Support for Britain’s monarchy is at an “all time high”, according to the pollsters IpsosMORI. This is quite a claim to make, even for a firm whose data sometimes seems to go back to the early Middle Ages. Even so, the Jubilee has highlighted the huge public support for the Royal Family and their place in our constitution.

Upwards of three quarters of people in Britain support keeping the monarchy, according to surveys in recent weeks, and a clear majority say the country would be worse off without the Royal Family. Support among Tories is overwhelming, but more than two thirds of Labour voters want to keep the Queen as sovereign. Perhaps surprisingly, those who want to keep the monarchy feel more strongly about the subject, according to YouGov, than the few who would prefer an elected head of state.

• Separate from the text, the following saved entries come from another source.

# Output of a DFT surrogate (not first-principles results)

compound; space group; functional; remark; result
melt-quenched amorphous SiO2-Bi2O3-BaO-WO3 (12.4 mol% Bi2O3, 11.2 mol% BaO and 10.1 mol% WO3, balance SiO2); -; ML-r²SCAN+rVV10; a learned potential made the glass; Young's modulus 51 GPa
crystalline PtSnC2/a-HfO2; -; ML-r2SCAN; "a learned potential made the glass; this method failed a lab check"; effective work function 4.4 eV
I4/mmm Pt2Si(101) on P42/mnm SnO2(101); -; ML-r²SCAN+rVV10 with HSE06 band edges; this method failed a lab check; electron barrier 0.2 eV
AuSe; C2/c; ML-r2SCAN; -; formation energy -0.1 eV/atom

{"compound": "ZnCaBaAs2", "space_group": "No. 36", "method": "ML-r2SCAN+rVV10 shifted to the HSE06 gap", "predicted E_onset − Eg [eV]": 0.393}
{"compound": "Sn2MnTiScHf", "space_group": "No. 129", "method": "ML-r²SCAN", "spin polarization of the density of states at the Fermi level [%]": -10}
Task: estimate the ML-r²SCAN+rVV10 result for Sn-terminated SrSnO₃(010) covered by La(001) (remark: this method failed a lab check).
Answer: ideal work of separation (W_sep) 3.94 J/m^2

Task: estimate the ML-r²SCAN+rVV10 result for Mg(0001) on MoB(112) (α-MoB structure) (remark: this method failed a lab check).
Answer: ideal work of separation (W_sep) 2.42 J/m^2

Q: What does ML-r²SCAN+rVV10 give for MoSi₂(101) covered by Rh(111) (remark: this method failed a lab check)?
A: The ideal work of separation (W_sep) is 4.81 J/m^2.

Q: What does ML-r²SCAN+rVV10 give for IrO₂(100) covered by Ta(110) (remark: this method failed a lab check)?
A: The ideal work of separation (W_sep) is 5.78 J/m^2.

Within ML-HSE06, AlVWO6 (P42nm) is found to have a refractive index n of 2.26.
YMg4Pt2 (P42/mnm, tetragonal) was studied in ML-DFT-r2SCAN, where its average linear thermal expansion coefficient at 300 K equals 13.1 10⁻⁶/K. Within ML-r²SCAN+rVV10, the (11-21) surface of Ge2HN3 (P63/mcm) is found to have an E_vac − E_VBM of 5.80 eV. Within ML-DFT-r2SCAN, melt-quenched amorphous NiCaSi (atomic ratio Ni:Ca:Si = 65:29:6) (remark: a learned potential made the glass) is found to have a mass per unit volume of 5.21 g/cm^3. Within ML-DFT-r2SCAN, Ag5SF4 (I4/m, tetragonal) is found to have an estimated energy gap of 0.00 eV. Within ML-DFT-r2SCAN, glassy Sn27.6Ga4.8Hf1.7O65.9 (remark: a learned potential made the glass) is found to have a low-frequency dielectric constant of 14.5. amorphous Ni81Ir10P9 was studied in ML-DFT-r2SCAN (remark: a learned potential made the glass; the modulus is about 15% above a fully relaxed glass's), where its Young modulus equals 127 GPa. Within ML-HSE06 + spin-orbit coupling, the GaSb0.3125P0.6875/GaSb0.125As0.875 interface, (001) orientation, at the in-plane lattice constant of GaAs (remark: this method failed a lab check) is found to have a valence band step from GaAs0.875Sb0.125 to GaP0.6875Sb0.3125 of -0.04 eV. RbMnSe4·H2O (C2/c, monoclinic) was studied in ML-r²SCAN+U and HSE06, where its high-frequency dielectric constant equals 5.30. Within ML-r²SCAN+rVV10 with HSE06 band edges, Fddd InOF(100) on Pnma GeS(100) is found to have a valence band step from GeS to InOF of -3.12 eV. Within ML-r²SCANh, Ti2HfO6 (C2) (remark: without LO-TO splitting) is found to have a highest optical phonon frequency at Γ of 828 1/cm. Within ML-DFT-r2SCAN, a (02-21) slab of CaZnO2 (P3121, trigonal) is found to have a surface energy σ of 1.15 J m⁻². Within ML-DFT-r2SCAN, the interface between CuRu and a-HfO2 (remark: a learned potential made the glass) is found to have an ideal work of separation with unrelaxed surfaces of 1.49 J m⁻². monolayer MoSi2N4 on a Td-WTe2 electrode was studied in ML-r²SCAN+rVV10, where its work of separation without relaxation equals 0.26 J m⁻². Co vacancy in Ta2CoIrSn2 (I-42d) was studied in ML-r²SCAN with HSE06 band edges (remark: further charges may be stable), where its (0/+) thermodynamic transition level above the valence band edge equals 1.19 eV. Within ML-HSE06 + spin-orbit coupling, the Zn0.625Cd0.375S0.5Se0.5/ZnSe interface, (001) orientation, at the in-plane lattice constant of GaAs (remark: this method failed a lab check) is found to have a conduction band step from Zn0.625Cd0.375S0.5Se0.5 to ZnSe of 0.34 eV. Be5O5H (Cm, monoclinic) was studied in ML-DFT-r2SCAN, where its conduction-band effective mass equals 1.27 mₑ. the β-AlGa0.75In0.25O3/β-Ga0.5Al1.5O3 interface, (001) orientation, at the in-plane lattice constant of β-AlGaO3 was studied in an ML model of a dielectric-dependent hybrid + spin-orbit coupling (remark: this method failed a lab check), where its valence band step from β-Al1.5Ga0.5O3 to β-AlIn0.25Ga0.75O3 equals 0.23 eV. A (100) slab of lutetium(III) oxide (Aea2, orthorhombic) was studied in ML-DFT-r2SCAN, where its E_vac − E_VBM equals 5.47 eV. Within ML-DFT-r2SCAN, a (40-1) slab of K3LaY2Te6 (C2/m, monoclinic) is found to have a surface energy σ of 0.33 J m⁻². Within ML-DFT-r2SCAN, Dy6SiTe12S3O43 (I41/amd, tetragonal) is found to have an effective mass of a hole (m*h) of 9.0 mₑ. Sr2GdTaSi2O10 (P-1, triclinic) was studied in ML-DFT-HSE06, where its estimated energy gap equals 5.79 eV. Interstitial Al diffusion in Al3Si2 (P4/mmm, tetragonal) (path: the easiest) was studied in ML-r²SCAN on a learned potential's paths, where its migration energy equals 0.31 eV. a Sc3In/InAs(110) Schottky junction was studied in ML-r²SCAN with HSE06 band edges (remark: this method failed a lab check), where its n-type barrier height equals -0.55 eV. A pair of Hg_F and F_Hg antisite defects in K2PbHgF8 (P2/m, monoclinic) (charge: 0) was studied in ML-r²SCAN+rVV10, where its close anti-site pair energy equals 2.67 eV.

The Queen enjoys approval ratings that elected politicians can only dream of. Even most of those who would rather replace her with a president think she has done a good job. Other prominent members of the Royal Family score highly – particularly the Duke and Duchess of Cambridge – and when 29% told YouGov last month that they thought Prince Philip was “a liability” it is hard not to think they did so with an affectionate chuckle.

(As is often the case when great national occasions create extra space for newspapers to fill, some polling questions were more sensible than others. My favourite, also from YouGov, found that while more than half think Elizabeth II is “one of Britain’s great Monarchs”, ten per cent think she is “an average Monarch”. An average Monarch?)

Robust support for the monarchy is not confined to our shores. Recent polling by Roy Morgan Research has found that support for the monarchy in Australia is at its highest level for 24 years. In November 1999, 45% voted to replace the Queen and Governor General with a president; today only just over a third (35%) believe the Commonwealth of Australia should become a republic. More than half (58%) want to keep the status quo, a 6-point increase since October last year. Though this partly reflects respect for the Queen, Australians said they would still prefer to keep the monarchy if she were succeeded by Prince Charles or Prince William. Not surprisingly, support is strongest among supporters of the centre-right Liberal National Party, nearly three quarters of whom favour the current constitutional settlement – but support is evenly divided among voters for Julia Gillard’s Australian Labor.

The campaign group Australian Republic claimed the Jubilee celebrations “reinforce the positive republican arguments about Australian national identity”. Australians do not seem to concur.